I'm reading Liza Dalby's East Wind Melts the Ice
, a book to be savoured, not rushed. Taking the form of an ancient Chinese almanac, it is a series of essays for the year, combining reflections on oriental culture - and contrasting them with the author's western life - nature, literature, horticulture and more.
Here's a snatch from the introduction to the "Summer" section of the book: "Chinese summer is the time when the cool, dark yin ethers pull back into the depths of the earth. Yin continues to diminish and retreat till the summer solstice, just as the yang reaches its apogee. The earliest definition of summer in chinese is 'the time when the myriad things flourish'. Everything the emperor did in this season was meant to encourage the crops to grow. In fact he had to be careful not to overstimulate the already powerful yang ether....At the same time, he had to guard against prematurely invigorating the yin. 'Cum, lustie symmer! With thy flouris', wrote the Scottish poet William Dunbar in the fifteenth century. The Chinese would have agreed".
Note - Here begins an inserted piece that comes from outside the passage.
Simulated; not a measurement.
{"formula": "Sr2TaN3", "space_group": "C2/c", "property": "point defect", "of": {"defect": "N vacancy", "site": ["N", "8f", 0.1714, 0.3373, 0.3745]}, "method": {"name": "r²SCAN supercell at one k-point, searched from several starting structures in PBEsol, corrected for its size, and set against HSE06's band edges", "program": "VASP 6.6.1, with our DFT code for the band edges and the permittivity, and pydefect 0.10.1 for the correction", "known_error": "Seven anion vacancies' levels were 0.6 eV from measured ones on average; formation energies were 0.5 eV off for Schottky and Frenkel pairs, nearly all in halides, and a like calculation of neutral oxygen vacancies was 0.8 eV off."}, "notes": ["The remaining notes are on the crystal's structure and ground state.", "The gap in r²SCAN is typically 20 to 30% too narrow, by our tests."], "caution": "Some of these results are doubtful; see the notes after them.", "values": {"host_band_gap_eV": 3.51, "stable_charges": [2, 1, 0, -1], "further_charges_may_be_stable": true, "transition_levels": [{"charges": "+2/+1", "above_valence_band_eV": 1.05, "below_conduction_band_eV": 2.46}, {"charges": "+1/0", "above_valence_band_eV": 2.6, "below_conduction_band_eV": 0.92}, {"charges": "0/-1", "above_valence_band_eV": 3.17, "below_conduction_band_eV": 0.35}], "formation_energy_with_fermi_level_at_valence_band_top_eV": {"+3": -2.42, "+2": -2.53, "+1": -1.48, "0": 1.12, "-1": 4.29}, "formation_energy_with_fermi_level_in_mid_gap_eV": 0.28, "growth_for_these_energies": {"favours_the_defect": "most", "chemical_potentials_from_elements_at_0_K_eV": {"N": -2.63}, "in_equilibrium_with": ["elemental Sr", "solid Ta₂N from the Materials Project"]}, "opposite_growth": {"chemical_potentials_from_elements_at_0_K_eV": {"N": -1.03}, "in_equilibrium_with": ["N₂ gas at 1000 K and 1 bar"], "adds_to_formation_energy_eV": 1.6}, "unpaired_electrons": {"+2": 1, "+1": 0, "0": 1, "-1": 0}, "capture_of_a_carrier": {"charge_before": 2, "captures": "electron", "zero_phonon_line_eV": 2.47, "relaxation_energy_eV": 0.48, "mean_phonon_energy_meV": 48, "huang_rhys_factor": 9.9, "classical_barrier_to_nonradiative_capture_eV": 2.07, "emission_peak_if_radiative_eV": 1.99, "emission_width_at_300_K_eV": 0.42}}, "structure": {"cell": {"a": 6.014, "b": 11.276, "c": 12.593, "beta": 92.23}, "sites": [["Sr", "8f", 0.2309, 0.116, 0.4234], ["Sr", "8f", 0.2445, 0.2013, 0.8594], ["Ta", "8f", 0.2347, 0.4982, 0.3364], ["N", "4e", 0, 0.5822, 0.25], ["N", "4e", 0, 0.9999, 0.25], ["N", "8f", 0.1714, 0.3373, 0.3745], ["N", "8f", 0.2117, 0.0934, 0.0411]], "relaxed_in": "r²SCAN", "starting_structure": "a measured one from the Crystallography Open Database"}, "ground_state": {"method": "r²SCAN", "program": "our DFT code", "energy_above_hull_meV_per_atom": 0, "magnetic_order": "none"}, "notes_on_the_results": {"notes": ["Charges from +3 to −1 were calculated, in a supercell of 72 atoms whose images lie 10.6 Å apart. There, at one mean-value k-point, away from Γ, VASP relaxed eleven defect structures with PBEsol, and then, with r²SCAN, the best at each charge that the defect held. A relaxation stops, often at its first step in the second functional, once it is predicted to gain under 4 meV more in the first or 8 meV in the second, and that gain is counted. One that runs out of steps may have up to 50 meV left. The size correction (after Kumagai and Oba) uses a static permittivity of 12.4 to 15.8 by axis. Of three sites it is on the one that is lowest at a charge of +3, by 1.41 and 1.52 eV in PBEsol. Its other charges were started only there, and on another site its levels may differ. Of the four sites that N has, only three were calculated.", "Aligned by the mean electrostatic potential, HSE06's valence-band top lies 0.46 eV below r²SCAN's, and its conduction-band bottom 0.17 eV above r²SCAN's, whose gap is 2.88 eV with the supercell's settings. These values leave out spin–orbit coupling, which hardly changes the ground state's gap. Unless it is said below, a deep level stays put while those edges move, so its depth changes by that edge's shift.", "At a charge of +2, with one unpaired electron and 65% of the atoms' spin on one Ta, its nearest Ta (at first 1.92 Å away) moves by under 0.05 Å on average. At a charge of +1, its nearest Ta (at first 1.92 Å away) moves about 0.05 Å outwards. At a charge of 0, with one unpaired electron and 41% of the atoms' spin on one Ta, its nearest Ta (at first 1.92 Å away) moves about 0.05 Å outwards. At a charge of −1, its nearest Ta (at first 1.92 Å away) moves about 0.05 Å outwards.", "At a charge of +2 the defect can capture an electron from the conduction-band bottom, which frees 2.47 eV. The atoms then move, by 2.9 amu^½ Å in mass-weighted distance, and give 0.48 eV to phonons, so the emission peaks at 1.99 eV. Of that relaxation, 0.21 eV is the correction for the cell's size, mostly for the ions' polarisation beyond it. The motion and its forces are only those within the cell. By the forces that set off that motion, the phonons' mean energy is 48 meV, and so the Huang–Rhys factor is 9.9. That makes the band 0.36 eV wide at half its height in the cold, and 0.42 eV at 300 K. The two states' parabolas cross 2.1 eV up, which is the classical barrier to capture without light. Any error in HSE06's gap passes into these energies. Stiff modes rule the phonons' mean energy, so the Huang–Rhys factor is a lower bound. The electron is taken from its band's edge, though by this method it first traps itself in this crystal, by perhaps 0.22 eV, which would lower the zero-phonon line by as much. In our tests in GaN, this method's emission peaks were 0.15 to 0.9 eV too low.", "A separate search, for the crystal's doping limits, found this defect lower, with a formation energy at the valence-band top of 3.88 eV at a charge of −1, 7.07 eV at −2 and 10.79 eV at −3, though perhaps on another site. So a stable charge or a level may be missing or wrong here.", "N₂ is taken as no richer than at 1000 K and 1 bar, and all else is at 0 K. With the Fermi level less than 1.48 eV above the valence-band top its energy is below zero, so it would form until it had pushed the Fermi level back.", "By this method, the last electron at a charge of −1 is bound hardly more deeply, if at all, than one that traps itself in the perfect crystal, which gains perhaps 0.22 eV with its self-interaction avoided. So it may belong or pass to the host, and that charge may not be stable. HSE06 often makes so wide a gap too narrow, by a few tenths of an eV or, in the widest, by over 2 eV, so levels may lie further from one edge or both than is given, and one just inside the true gap may be missed. The edges' error also passes into the formation energies of charged states, and of those with a shallow or localised carrier.", "The remaining notes are on the crystal's structure and ground state.", "An estimate puts this formula's other structure higher. It rests on a stored DFT result in our DFT code's r²SCAN+rVV10, shifted by a fit to the scale of our DFT code's r²SCAN. Only the shift depends on a structure that a learned potential relaxed."]}, "run_times": {"this_property": ["Our DFT code, r²SCAN single point (24 atoms, 24 k-points): 18 s on 4 vCPUs (AMD EPYC).", "Our DFT code, HSE06 single point with band energies (24 atoms, 24 k-points, bands at 6 k-points): 3.8 min on 16 vCPUs (AMD EPYC).", "Our DFT code, r²SCAN single point with band energies (24 atoms, 50 k-points, bands at 4 k-points): 10 s on 16 vCPUs (AMD EPYC).", "Our DFT code, r²SCAN DFPT Γ-point phonons, permittivity and Born charges with their ground state (24 atoms, 40 k-points, further k-points of its own for the field's response): 67 s on 16 vCPUs (AMD EPYC).", "pydefect, finite-size charge corrections, 14 runs: 2 to 3 s each on 4 vCPUs (AMD EPYC), summing to 36 s.", "Its runs, timed or not, include those on the perfect crystal, and any on an element, but not those behind its hull of competing phases."]}}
Only places near the reacting sites were searched.", "eV": {"r²SCAN+rVV10": -1.21, "HSE06-D3(BJ)": -1.41, "rev-vdW-DF2": -1.0, "RPBE": -0.2, "ωB97M-V on a cluster": -1.29}, "agreement": "The slab's 3 methods with dispersion agree on the sign, and span 0.41 eV, or 34% of r²SCAN+rVV10's value. RPBE, without dispersion, has the same sign as r²SCAN+rVV10.", "zero_point_term_to_add_eV": {"r²SCAN+rVV10": 0.03}}, {"quantity": "reaction energy", "definition": "The energy of the path's end less that of the reactants apart. It's negative where the step releases energy. The product is the minimum in which this path ends, and may not be the lowest.", "eV": {"r²SCAN+rVV10": -2.09, "HSE06-D3(BJ)": -2.23, "rev-vdW-DF2": -1.68, "RPBE": -0.84, "ωB97M-V on a cluster": -2.2}, "agreement": "The slab's 3 methods with dispersion agree on the sign, and span 0.55 eV, or 26% of r²SCAN+rVV10's value. RPBE, without dispersion, has the same sign as r²SCAN+rVV10.", "zero_point_term_to_add_eV": {"r²SCAN+rVV10": 0.0}}], "rate_constants": {"about": "log₁₀ of rates in s⁻¹ over one saddle at one site, by harmonic transition-state theory. Each takes its method's energies, and r²SCAN+rVV10's quantum vibrations of the atoms that the zero-point terms cover, with those under 50 cm⁻¹ raised to that. The spread is that of the methods with dispersion. It isn't the whole error, since tunnelling, other paths, anharmonic motion and the other atoms' entropy are left out. None is given where a barrier is too low for the theory, or from a molecule that the method binds by under 3kT. They haven't been checked against measurements, and aren't rates of growth or etching.", "tables": [{"of": "From the path's start over the saddle. The molecule can desorb instead, so this doesn't rank gases by how readily they react.", "rates": [{"celsius": 300, "log10_per_second": {"r²SCAN+rVV10": 7.9, "HSE06-D3(BJ)": 7.3, "rev-vdW-DF2": 7.9, "RPBE": 8.7, "ωB97M-V on a cluster": 4.9}, "spread_in_decades": 3.0}, {"celsius": 400, "log10_per_second": {"r²SCAN+rVV10": 8.7, "HSE06-D3(BJ)": 8.1, "rev-vdW-DF2": 8.6, "RPBE": null, "ωB97M-V on a cluster": 6.1}, "spread_in_decades": 2.6}, {"celsius": 500, "log10_per_second": {"r²SCAN+rVV10": 9.2, "HSE06-D3(BJ)": 8.7, "rev-vdW-DF2": 9.2, "RPBE": null, "ωB97M-V on a cluster": 7.0}, "spread_in_decades": 2.2}]}, {"of": "Backwards from the path's end over the saddle.", "rates": [{"celsius": 300, "log10_per_second": {"r²SCAN+rVV10": 0.4, "HSE06-D3(BJ)": 0.2, "rev-vdW-DF2": 2.1, "RPBE": 3.2, "ωB97M-V on a cluster": -2.9}, "spread_in_decades": 5.0}, {"celsius": 400, "log10_per_second": {"r²SCAN+rVV10": 2.3, "HSE06-D3(BJ)": 2.1, "rev-vdW-DF2": 3.7, "RPBE": 4.7, "ωB97M-V on a cluster": -0.5}, "spread_in_decades": 4.2}, {"celsius": 500, "log10_per_second": {"r²SCAN+rVV10": 3.7, "HSE06-D3(BJ)": 3.6, "rev-vdW-DF2": 5.0, "RPBE": 5.8, "ωB97M-V on a cluster": 1.2}, "spread_in_decades": 3.8}]}]}, "states": {"about": "All of these are r²SCAN+rVV10's, unless a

And a short piece on Wisteria (mine is passed, so no pictures of it, unfortunately; the philadelphus will have to do): "For years I thought the English word 'wisteria' was derived from a botanist named Wister. I felt the name wonderfully appropriate.....How lucky for us that the flower and the name of the person commemorated are so syllabically congenial - misty wistful airy wispy mists of Mr. Wister's wisteria. Now I discover that he wasn't a botanist, he was a professor of anatomy, and his name was Caspar Wistar, not Wister. The genus ... was named in his honour posthumously ... Casparia might have been almost as good".
Musings like this complement the author's scholarly approach to fact beautifully, and it is a very absorbing collection of writings, prefaced by this most apt quotation from Sei Shonagon's tenth century "Pillow book": "I set about filling my notebooks with odd facts, recollections and other things, including the most trivial stuff. Mostly I concentrated on things and people that I found charming and worthwhile, but my notes are also full of poems and observations on trees and plants, birds and insects. I am sure that when people see my book they will say, 'It's even worse than expected - now you can really tell what she is like'." A bit like this weblog, then!